Woodside Energy Ltd., Perth, Western Australia, Australia

Paper No. ETCE2002/EE-29141, pp. 405-411; 7 pages
  • ASME 2002 Engineering Technology Conference on Energy
  • Engineering Technology Conference on Energy, Parts A and B
  • Houston, Texas, USA, February 4–5, 2002
  • Conference Sponsors: Petroleum Institute
  • ISBN: 0-7918-3591-X
  • Copyright © 2002 by ASME


This paper describes a gas re-injection project designed with the dual objectives of emissions reduction and enhanced oil recovery in an Australian offshore oil field. While gas injection for enhancing oil recovery is common oilfield practice, there are fewer projects that look exclusively at greenhouse gas (GHG) control (either by sequestration or emission reduction), although there is increasing environmental awareness in the industry on the benefits of doing so. The predominant contribution to total GHG CO2 -e emissions is from flaring. Significant reductions in flaring have been achieved since completion of commissioning of injection.
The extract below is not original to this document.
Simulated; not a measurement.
{"formula": "Ta2N", "space_group": "P-31m", "property": "electron–phonon coupling and superconductivity", "method": {"name": "Harmonic phonons and their coupling to the electrons by linear response in PBEsol, with spin–orbit coupling, and then the isotropic Eliashberg equations, with an assumed μ* of 0.13, the conventional value (arXiv:cond-mat/9604124), which we take at the phonons' root mean square energy", "program": "dft", "known_error": "In our tests on 11 heavy superconductors it gave 0.4 to 3.4 times the measured transition temperatures, and typically 0.8 times."}, "notes": ["The mesh of phonons stands for a supercell 12 Å wide. The electrons' smearing of 0.4 eV, with which the phonons were calculated, can hide a weak charge-density wave.", "A transition temperature of zero means that none was found down to 0.1 K.", "Our own script gets the gap at 0 K, which is Δ and not 2Δ, from the isotropic transition by Mitrović's fit, the coherence length from that gap, and the penetration depth from λ and the plasma energy, as means over directions for a crystal without defects.", "It's in PBEsol since the DFT code's linear response in r²SCAN doesn't take spin–orbit coupling."], "caution": "Some of these results are doubtful; see the notes after them.", "structure": {"cell": {"a": 5.292, "c": 4.928}, "sites": [["Ta", "6k", 0.3333, 0, 0.2466], ["N", "1a", 0, 0, 0], ["N", "2d", "1/3", "2/3", 0.5]], "relaxed_in": "r²SCAN", "starting_structure": "a calculated one from the Materials Project"}, "values": {"electron_phonon_coupling_lambda": 0.39, "lambda_by_the_element_that_moves": {"Ta": 0.35, "N": 0.04}, "three_lowest_branches_share_of_lambda_percent": 34, "most_strongly_coupled_share_of_the_zone_that_gives_half_of_lambda_percent": 43, "superconducting_temperature_K": 0.25, "superconducting_temperature_at_other_mu_star_K": {"0.10": 0.61, "0.16": 0}, "superconducting_temperature_anisotropic_K": 0.29, "superconducting_temperature_by_mcmillans_formula_K": 0.27, "superconducting_temperature_by_allen_and_dynes_formula_K": 0.28, "superconducting_gap_meV": 0.039, "london_penetration_depth_nm": 60, "coherence_length_nm": 1900, "sommerfeld_coefficient_with_phonon_enhancement_mJ_per_K2_per_mol_of_formula_units": 3.2, "states_of_both_spins_at_fermi_level_per_eV_per_atom": 0.33, "plasma_energy_eV": 3.9, "root_mean_square_fermi_speed_1e6_m_per_s": 0.48, "coupling_weighted_logarithmic_mean_phonon_energy_meV": 17, "coupling_weighted_root_mean_square_phonon_energy_meV": 27, "lambda_times_mean_square_phonon_energy_meV2": 280, "phonon_energy_below_which_half_of_lambda_lies_meV": 16, "highest_phonon_energy_meV": 79}, "ground_state": {"method": "r²SCAN", "program": "dft", "energy_above_hull_meV_per_atom": 0, "magnetic_order": "none"}, "notes_on_the_results": {"notes": ["The values aren't for the structure given, but for the one to which it relaxes again in PBEsol without spin–orbit coupling, where its volume is 1.4% smaller.", "The anisotropic transition temperature is from equations that let the gap vary over the Fermi surface, and follow the density of states away from the Fermi level. At a quarter of that temperature, the middle 90% of the states at the Fermi level have gaps of 0.031 to 0.051 meV, a spread of 48% of their mean. With a transition under 1 K, that spread is unsure, and isn't among the values.", "With an eighth of the points on the mesh for the Fermi surface, λ comes out 2% higher, and the transition within 0.1 K. The full mesh's density of states is within 3% of the converged one. The phonons' own mesh wasn't refined. The phonons were calculated directly at only some of the wavevectors that would double the primitive cell, so an instability there could be missed. They are only interpolated at q = (0, 0, 0.5) and q = (0.5, 0, 0.5) in the reciprocal axes of the cell that is given."]}, "run_times": {"this_property": ["PBEsol single point, 2 runs (9 atoms): 3 s (96 k-points) and 13 s (10×10×10 k-mesh) on 4 vCPUs (Intel Xeon).", "PBEsol relaxation (9 atoms, 392 k-points, 7 steps): 44 s on 4 vCPUs (Intel Xeon).", "PBEsol+SOC DFPT electron–phonon coupling with its ground state, Boltzmann resistivity and Eliashberg equations (9 atoms, 324 k-points, 12-point q-mesh, 6,144-point fine k- and q-mesh): 4.0 h on 60 vCPUs (Intel Xeon).", "Together these used 238 vCPU-hours."]}}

Flare CO2 emissions at the beginning of 2000 (February-March) reduced from approximately 163,000 tonnes per month to an average of approximately 26,000 tonnes per month over the remainder of 2000, and to 9,800 tonnes per month, over the first half of 2001. GHG efficiency, evident in the ratio of GHGs emitted per tonne of hydrocarbon produced, reduced from approximately 0.4 tonnes CO2 -e per tonne of total hydrocarbon produced before injection to 0.08 after injection over the remainder of 2000, and to 0.06 over the first half of 2001. Miscible displacement is expected to add around 6 million barrels to ultimate recovery from the Corallina reservoir. The use of stored gas as a fuel is expected to achieve significant reductions in operational expenditure later in field life.